Additionally, granting the waiver raises potential violations of the “major questions doctrine.” The major questions doctrine dictates “a clear statement is necessary for a court to conclude that Congress intended to delegate authority of this breadth to regulate a fundamental sector of the economy.” A policy decision of this magnitude would qualify as a “major question,” due to its nationwide economic and political significance, yet the authority for a ZEV mandate is not clearly stated in Section 209 or 202 of the Clean Air Act. Section 209(b)(1)(C) prohibits the Administrator from granting a waiver request if it is found that “such state standards and accompanying enforcement procedures are not consistent” with Section 202(a) of the CAA. Section 202(a) authorizes the EPA—not California—to set nationwide emission standards.
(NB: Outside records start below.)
Gd2CoAl4Ge2(1 0 1) (I4/mmm, #139), 8.0 Å film by DFT-PBEsol -> vacuum work function 3.9 eV
Zr4AuAs (P4/mcc, #124) by DFT-PBEsol -> second-order elastic constant C33 179.1 GPa, second-order elastic constant C44 81.43 GPa, νH 0.300, vL (polycrystal) 4.883 km/s, polycrystalline shear wave velocity 2.609 km/s, Debye temperature from elastic constants 320.2 K
MgIn2Ga9 (P4/mmm, #123), lead incorporated on the indium sublattice, 1 in 8 by DFT-r2SCAN (remark: doubtful: it relaxed to a cell whose proportions differ from the given one's by over 8%) -> substitutional energy -0.5 eV
Ti3Ir2Zn3 (P-62m) by DFT-PBEsol -> density of states within about 0.2 eV of the Fermi energy 0.585 states/eV per atom, GH 61.55 GPa, modulus of elasticity (Hill average) 162.9 GPa, second-order elastic constant C11 222.7 GPa, second-order elastic constant C12 126.6 GPa, second-order elastic constant C13 106.6 GPa
Cu2SbTe3(0 1 0) (Cc, #9), 14.7 Å film by DFT-r2SCAN -> density of states within about 0.2 eV of the Fermi energy 0.467 states/eV per atom
Sc5SnTe5(0 1 0) (C2/m, #12), 8.7 Å film by DFT-r2SCAN -> density of states within about 0.2 eV of the Fermi energy 0.391 states/eV per atom
LuGaO3 (R-3c, #167) by r²SCAN+D3(BJ)-ATM -> heat of formation -2.9 eV per atom
CaYPt4Sn2 (P-6m2, #187), neutral tin vacancy, 32-atom cell by DFT-r2SCAN -> average displacement of first-nearest-neighbor atoms away from the defect site -0.006 Å, maximum host-atom displacement 0.206 Å
In2Au4SbBi (I4/mmm, #139) by DFT-r2SCAN -> cell parameter a 5.743 Å, lattice parameter c 11.52 Å
BaPt2Zn4(1 0 0) (P4_2/mnm, #136), 11.8 Å film by DFT-r2SCAN -> vacuum work function 3.8 eV
CuMoO4-III (P-1), (010) surface, 9.7 Å film by DFT-HSE06 (remark: not the ground state) -> E_vac − E_VBM 8.2 eV
PdNi2Sn4 (C2/m, #12) by DFT-r2SCAN -> heat of formation -0.3 eV per atom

But it does not clearly state that EPA is allowed to establish specific vehicle technology sales mandates, as the ACC II regulations do with regard to ZEV sales mandates.

Approving California’s request for a waiver of preemption for its ACC II regulations would also be unlawful under the EPCA, which preempts states from adopting or enforcing regulations related to a fuel economy standard. Setting fleetwide fuel economy standards is an interstate commerce issue and is statutorily the purview of the National Highway Traffic Safety Administration (NHTSA) through its Corporate Average Fuel Economy (CAFE) standards program.
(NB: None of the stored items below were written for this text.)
Computed values

[transition-state theory on r2SCAN+rVV10] single Ru adatom on Cu(111) with Zr in a quarter of its top layer (remark: not checked against measurements; the adatom is metastable, as it's lower once it enters or rearranges the surface; the added element's arrangement is assumed; the prefactor is assumed, and may be tenfold off): site-exchange rate per path with a top-layer atom, 25 °C = 0.70 s⁻¹, site-exchange rate per path with a top-layer atom, 100 °C = 220 s⁻¹, site-exchange rate per path with a top-layer atom, 250 °C = 160000 s⁻¹, site-exchange rate per path with a top-layer atom, 400 °C = 6.1e+06 s⁻¹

Y3PdIn2Al3 intermetallic (P-62m, #189) | SevenNet-l3i5 (machine-learned potential) | bulk modulus K: 73 GPa
calcium lead selenide (CaPbSe2) (R-3m, #166) | PBEsol | bulk modulus K: 53 GPa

First-principles data

mBJ gives cristobalite-type BPO4 [I-4] (+1.6% biaxial strain in the (001) plane) (remark: doubtful) a hole mass (harmonic mean over directions) of 5.080 m_e.
DFT-r2SCAN gives ordered Ta0.5Nb0.5O2 [No. 47] (-1.2% [010] uniaxial strain) a volume of 11.7 Å³/atom.
DFT-PBEsol gives Ca3GeSe4 [No. 47] a calculated smallest direct gap of 1.393 eV.
MACE-MPA-0 (machine-learned potential) gives LiZnN [No. 216] a volume of 9.8 Å³/atom. Experimentally, LiZnN (F-43m) has a volume of 9.67 Å³/atom (diffraction).
DFT-PBEsol gives CdZnSn2O6 [R3] (R3 order with 100% unlike pairs) an energy relative to the R3 order with 46% unlike pairs of 5.149 meV/atom.
PET-MAD-S 1.6 (machine-learned potential) gives CaPbAl4Te8 [No. 89] a bulk modulus of 28 GPa.
PBE+D4 predicts that Cs2LiSbI6 [No. 225] ((001)-plane biaxial strain: -1.5%) (remark: doubtful) has a hole mass (harmonic mean over directions) of 0.839 m_e.
PBE+D3(BJ) predicts that VPbSSe3 [P3m1] has a volume of 22.1 Å³/atom.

Finally, in a Congressional hearing in May 2023, you were asked if you support a ban on new ICE vehicles starting in 2035. You responded, “No. Not at all.”  The ACC II regulations ban new ICE vehicles in 2035, in no uncertain terms, and approving such a waiver would be contrary to commitments you previously made to Congress.
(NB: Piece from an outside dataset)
Computed values

crystal, system, functional, remark, log10 of the relative uptake rate on Ru(0001) versus HfO₂ at 150 °C, log10 of the relative uptake rate on Ru(0001) versus HfO₂ at 250 °C, log10 of the relative uptake rate on Ru(0001) versus HfO₂ at 350 °C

In conclusion, we urge you to reject California’s waiver request. California’s waiver for ACC II regulations would result in significant negative consequences not only for Californians, but for American workers and consumers, including those living in states that have not adopted the California vehicle standards. Approving the waiver is clearly prohibited by all three subparagraphs under Section 209(b)(1), as well as the EPCA. And it would be contrary to statements that you have made before Congress. We remind you that Congress is the branch of government that delegates your agency’s regulatory authority and defines its scope. We urge you to follow the law and stand by your commitments to Congress in resolutely denying this backdoor national ZEV mandate being pursued by a single state.